Best practices for reliable and ethical Pyppeteer scraping

The difference between a scraper that runs for a few hours and one that runs for longer usually comes down to a handful of habits.

• Reuse browser instances. Launch one browser per scraper run rather than one browser per page, and reuse it across multiple tabs whenever possible.
• Close resources explicitly. Use await page.close() when you're finished with a page, and wrap browser launches in try/finally so browser.close() always runs.
• Throttle your requests. Use semaphores, delays, or other rate-limiting techniques to avoid overwhelming the target site.
• Retry temporary failures. Network timeouts and occasional server errors are good candidates for retries with exponential backoff. HTTP 403 and 429 responses usually require a different approach, such as slowing down requests or rotating proxies.
• Save progress frequently. Writing results to disk every few pages is much safer than waiting until the end of a multi-hour scrape.
• Log important events. Recording URLs, response status codes, item counts, and timing information makes debugging much easier when something eventually breaks.
• Respect the site's rules. Review the target site's terms of service, respect robots.txt where appropriate, and avoid collecting personal data without a valid legal basis.
• Use an API when one exists. If a website provides an official API that exposes the data you need, it's often a better choice. 

Final thoughts

Pyppeteer still has a place in 2026, but it’s no longer the obvious choice for new browser automation projects. It remains useful for porting existing Puppeteer scripts to Python, building lightweight async-first scrapers, or learning the Puppeteer programming model without switching to Node.js.

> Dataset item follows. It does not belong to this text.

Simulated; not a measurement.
{"formula": "Er2CrS4", "space_group": "Pca2_1", "property": "electric field gradients and quadrupole couplings", "method": {"name": "r²SCAN", "program": "our DFT code", "known_error": "In our tests on 74 crystals, none a known magnet or with a U, 83 quadrupole couplings lay typically 10% from the measured ones, but small ones can be far off, and in four salts with nearly degenerate d orbitals Fe's Mössbauer splittings were mostly 1.6 to 3 times too large."}, "notes": ["The gradients are for atoms at rest. Vzz is the tensor's principal value of largest size. A coupling is the size of eQVzz/h, for the isotope's tabulated quadrupole moment Q (Stone, IAEA, INDC(NDS)-0833, 2021). A site's number counts its element's sites in the structure's order.", "The gradients are those of the magnetic state, whose order, uneven filling of the orbitals or slight distortion can give a site a gradient or an asymmetry that the structure's symmetry forbids. Where it makes a site's atoms differ, the largest is given. An NQR line leaves out the hyperfine field of that order, which would split it.", "Any hyperfine field from the 4f moments of Er is left out.", "The remaining notes are on the crystal's structure and ground state.", "Er is calculated as trivalent, with its 4f electrons held in the core, so their moment and levels are left out. Its PAW file is pslibrary's, regenerated with an added f projector that was set by agreement with VASP.", "r²SCAN can choose the wrong magnetic order, or give one to a crystal that really has none.", "r²SCAN puts the magnetic metals Cr, Fe and Co too low in energy beside many of their compounds, so this crystal's energy above the hull may be too high."], "caution": "Some of these results are doubtful; see the notes after them.", "values": {"sites": {"Er1": {"Vzz_1e21_V_per_m2": null}, "Er2": {"Vzz_1e21_V_per_m2": null}, "Er3": {"Vzz_1e21_V_per_m2": null}, "Er4": {"Vzz_1e21_V_per_m2": null}, "Cr1": {"Vzz_1e21_V_per_m2": 2.08, "asymmetry": 0.68, "isotope": "53Cr", "quadrupole_coupling_size_MHz": 7.54, "highest_NQR_line_MHz": 4.05}, "Cr2": {"Vzz_1e21_V_per_m2": 2.04, "asymmetry": 0.76, "isotope": "53Cr", "quadrupole_coupling_size_MHz": 7.41, "highest_NQR_line_MHz": 4.04}, "S1": {"Vzz_1e21_V_per_m2": -4.44, "asymmetry": 0.72, "Vzz_axis": "towards a neighbouring Er", "isotope": "33S", "quadrupole_coupling_size_MHz": 7.45, "highest_NQR_line_MHz": 4.03}, "S2": {"Vzz_1e21_V_per_m2": -3.6, "asymmetry": 0.87, "Vzz_axis": "towards a neighbouring Er", "isotope": "33S", "quadrupole_coupling_size_MHz": 6.05, "highest_NQR_line_MHz": 3.38}, "S3": {"Vzz_1e21_V_per_m2": 1.72, "asymmetry": 0.95, "Vzz_axis": "at 75° to its shortest bond (to Cr)", "isotope": "33S", "quadrupole_coupling_size_MHz": 2.89, "highest_NQR_line_MHz": 1.65}, "S4": {"Vzz_1e21_V_per_m2": -1.9, "asymmetry": 0.72, "Vzz_axis": "at 73° to its shortest bond (to Cr)", "isotope": "33S", "quadrupole_coupling_size_MHz": 3.19, "highest_NQR_line_MHz": 1.73}, "S5": {"Vzz_1e21_V_per_m2": 1.99, "asymmetry": 0.81, "Vzz_axis": "at 19° to its shortest bond (to Cr)", "isotope": "33S", "quadrupole_coupling_size_MHz": 3.33, "highest_NQR_line_MHz": 1.84}, "S6": {"Vzz_1e21_V_per_m2": 3.61, "asymmetry": 0.17, "Vzz_axis": "at 15° to its shortest bond (to Cr)", "isotope": "33S", "quadrupole_coupling_size_MHz": 6.06, "highest_NQR_line_MHz": 3.04}, "S7": {"Vzz_1e21_V_per_m2": 4.98, "asymmetry": 0.29, "Vzz_axis": "towards a neighbouring Cr", "isotope": "33S", "quadrupole_coupling_size_MHz": 8.35, "highest_NQR_line_MHz": 4.23}, "S8": {"Vzz_1e21_V_per_m2": 4.65, "asymmetry": 0.33, "Vzz_axis": "towards a neighbouring Cr", "isotope": "33S", "quadrupole_coupling_size_MHz": 7.8, "highest_NQR_line_MHz": 3.97}}}, "structure": {"cell": {"a": 12.497, "b": 7.452, "c": 12.477}, "sites": [["Er", "4a", 0.1076, 0.1132, 0], ["Er", "4a", 0.1286, 0.6146, 0.3608], ["Er", "4a", 0.1343, 0.8649, 0.6963], ["Er", "4a", 0.135, 0.3649, 0.693], ["Cr", "4a", 0.11, 0.6149, 0.9932], ["Cr", "4a", 0.1272, 0.1166, 0.3637], ["S", "4a", 0.0087, 0.1166, 0.8081], ["S", "4a", 0.0287, 0.6151, 0.5551], ["S", "4a", 0.0266, 0.6173, 0.8171], ["S", "4a", 0.0513, 0.1168, 0.5476], ["S", "4a", 0.2095, 0.1138, 0.1873], ["S", "4a", 0.2116, 0.6157, 0.1638], ["S", "4a", 0.2253, 0.8543, 0.9146], ["S", "4a", 0.2386, 0.3508, 0.9081]], "relaxed_in": "r²SCAN", "starting_structure": "a measured one from the Crystallography Open Database"}, "ground_state": {"method": "r²SCAN", "program": "our DFT code", "energy_above_hull_meV_per_atom": 24, "magnetic_order_without_4f_moments": "antiferromagnetic"}, "notes_on_the_results": {"notes": ["In 10²¹ V/m², Vzz comes out as −4.22 (asymmetry 0.79) at Er1, −3.97 (asymmetry 0.79) at Er2, +11.8 (asymmetry 0.98) at Er3 and +12.4 (asymmetry 0.93) at Er4. That isn't given as a value, since the 4f electrons are frozen as a round shell, which leaves out their own gradient.", "By Löwdin's projections, S1's p orbital along the axis of Vzz holds 1.65 electrons, and the two across it 1.58 each on average; S7's p orbital along the axis of Vzz holds 1.56 electrons, and the two across it 1.63 each on average; S8's p orbital along the axis of Vzz holds 1.56 electrons, and the two across it 1.63 each on average. These counts move charge from anions to cations, so they compare only between sites with like neighbours, and to about 0.03 electron. In our tests an imbalance of under 0.2 electron followed the gradient poorly.", "Where the asymmetry is near 1, Vzz's sign and axis say little.", "The remaining notes are on the crystal's structure and ground state.", "Calculated moments can open a gap as narrow as this crystal's in one that is really a metal, as r²SCAN's do in TaSe₂, though a real gap may also be wider."]}, "run_times": {"this_property": ["Our DFT code, r²SCAN single point with electric field gradients (56 atoms, 45 k-points, spin-polarised): 8.5 min on 16 vCPUs (Intel Xeon).", "Our DFT code, r²SCAN single point (56 atoms, 45 k-points, spin-polarised): 4.3 min on 16 vCPUs (AMD EPYC).", "Together these used 3.4 vCPU-hours."]}}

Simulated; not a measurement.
{"formula": "Na2ScReO6", "space_group": "R-3", "property": "relaxed structure and formation energy", "method": {"name": "r²SCAN", "program": "dft", "known_error": "On oxides and halides in our tests, it missed measured formation enthalpies by 0.07 eV per atom and volumes by 1% on average. Its competing phases and elements may have used any of our builds. Put on one zero, their energies agreed within 0.13 meV per atom in nine of ten, but about one magnetic run in fifty ended in another state."}, "notes": ["A learned potential took the relaxation's first steps, and DFT finished it. No distortion of lower symmetry was looked for, except any that an order of spins or orbitals brings, so the crystal may be unstable against one.", "The values with spin–orbit coupling rest on a further run, with no atom moved. All the others leave it out.", "The hull is built from a list of measured and predicted phases of these elements, in the same method. Most of those were relaxed by a learned potential and then loosely by DFT, which in a few left the potential's cell as it was.", "In our tests the cohesive energies of 22 transition metals missed by 0.4 eV per atom on average, and a compound carries its elements' errors in proportion.", "Through its 9 O, Na shares faces with 1 Sc and 1 Re, edges with 6 Na, 3 Sc and 3 Re, and corners with 6 Na. Through its 6 O, Sc shares faces with 2 Na, edges with 6 Na, and corners with 6 Re. Through its 6 O, Re shares faces with 2 Na, edges with 6 Na, and corners with 6 Sc.", "The formation energy is relative to bcc Na, hcp Sc (ferromagnetic in r²SCAN, unlike the real metal; the moments lower that metal by about 40 meV per Sc atom), hcp Re and O₂ molecules.", "Our list of phases has no other structure of this formula, so none was compared.", "The gap in r²SCAN is typically 20 to 30% too narrow, by our tests."], "values": {"formation_energy_eV_per_atom": -2.4, "energy_above_hull_meV_per_atom": 35, "cohesive_energy_eV_per_atom": 5.48, "band_gap_eV": 1.98, "gap_is_direct": true, "least_direct_gap_eV": 1.98, "density_g_per_cm3": 5.29, "volume_Å3_per_atom": 11.7, "magnetic_order": "none", "formation_energy_with_spin_orbit_eV_per_atom": -2.394, "band_gap_with_spin_orbit_eV": 1.92, "least_direct_gap_with_spin_orbit_eV": 1.92, "dimensions_of_bonding": 3, "is_polar": false, "nearest_neighbours_Å": {"Re–O": 1.87, "Sc–O": 2.08, "Na–O": 2.37}, "neighbours": {"Na": "9 O (3 at 2.37, 3 at 2.73 and 3 at 2.82 Å) [3 more O at 3.12 Å]", "Sc": "6 O at 2.08 Å [ScO₆ octahedron]", "Re": "6 O at 1.87 Å [ReO₆ octahedron]", "O": "1 Re at 1.87 Å, 1 Sc at 2.08 Å (Re–O–Sc 158°) and 3 Na (1 at 2.37, 1 at 2.73 and 1 at 2.82 Å)"}, "shortest_distances_of_other_pairs_Å": {"Na–Re": 3.33, "Na–Sc": 3.35, "Na–Na": 3.84, "Sc–Re": 3.88}, "lowest_mixture_of_other_formulas": [{"formula": "NaReO4", "space_group": "I4_1/a", "share_of_atoms": 0.6, "formation_energy_eV_per_atom": -1.983, "structure_is_from": "the Materials Project"}, {"formula": "NaScO2", "space_group": "R-3m", "share_of_atoms": 0.4, "formation_energy_eV_per_atom": -3.114, "structure_is_from": "the Materials Project"}], "energy_above_that_mixture_meV_per_atom": 35}, "structure": {"cell": {"a": 5.482, "c": 13.49}, "sites": [["Na", "6c", 0, 0, 0.2528], ["Sc", "3a", 0, 0, 0], ["Re", "3b", 0, 0, 0.5], ["O", "18f", 0.0208, 0.4421, 0.2463]], "relaxed_in": "r²SCAN", "before_relaxation": {"source": "a calculated one from the Alexandria database", "space_group": "R-3", "cell": {"a": 5.55, "c": 13.688}, "sites": [["Na", "6c", 0, 0, 0.2522], ["Sc", "3a", 0, 0, 0], ["Re", "3b", 0, 0, 0.5], ["O", "18f", 0.0192, 0.4444, 0.2463]]}}, "notes_on_the_results": {"notes": ["No moments survive from a start with parallel spins.", "The band gap is direct, at the zone-boundary point k = (0, 0.5, 1). The valence bands are as high at a point near k = (0, 0.18, 0.12), to within 0.01 eV. Here k is in the reciprocal axes of the conventional cell."]}, "run_times": {"relaxation_and_ground_state": ["The learned potential PET-MAD, first guess at the structure, which DFT may not use (10 atoms): 22 s on 4 vCPUs (Intel Xeon).", "r²SCAN single point, 3 runs (10 atoms): from 6 s (4×4×4 k-mesh) to 10 s (7×7×7 k-mesh) on 4 vCPUs (Intel Xeon), summing to 25 s.", "r²SCAN relaxation (10 atoms, 98 k-points, 5 steps): 13 s on 4 vCPUs (Intel Xeon).", "r²SCAN single point with band energies, 3 runs (10 atoms, 98 k-points): from 6 s (bands at 19 k-points) to 9 s (bands at 89 k-points) on 4 vCPUs (Intel Xeon), summing to 22 s.", "r²SCAN+SOC single point with band energies (10 atoms, 4×4×4 k-mesh, bands at 8 k-points): 11 s on 4 vCPUs (Intel Xeon).", "Together these used 6.2 vCPU-minutes."]}}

At the same time, its limitations are hard to ignore. Development activity has slowed, the project is effectively unmaintained, and newer tools have largely moved ahead in terms of features, reliability, and browser support.

If you're starting a new project today, Playwright will usually be the better option. But if you already have Pyppeteer code, prefer its API, or simply need a straightforward way to automate Chromium from Python, it can still get the job done.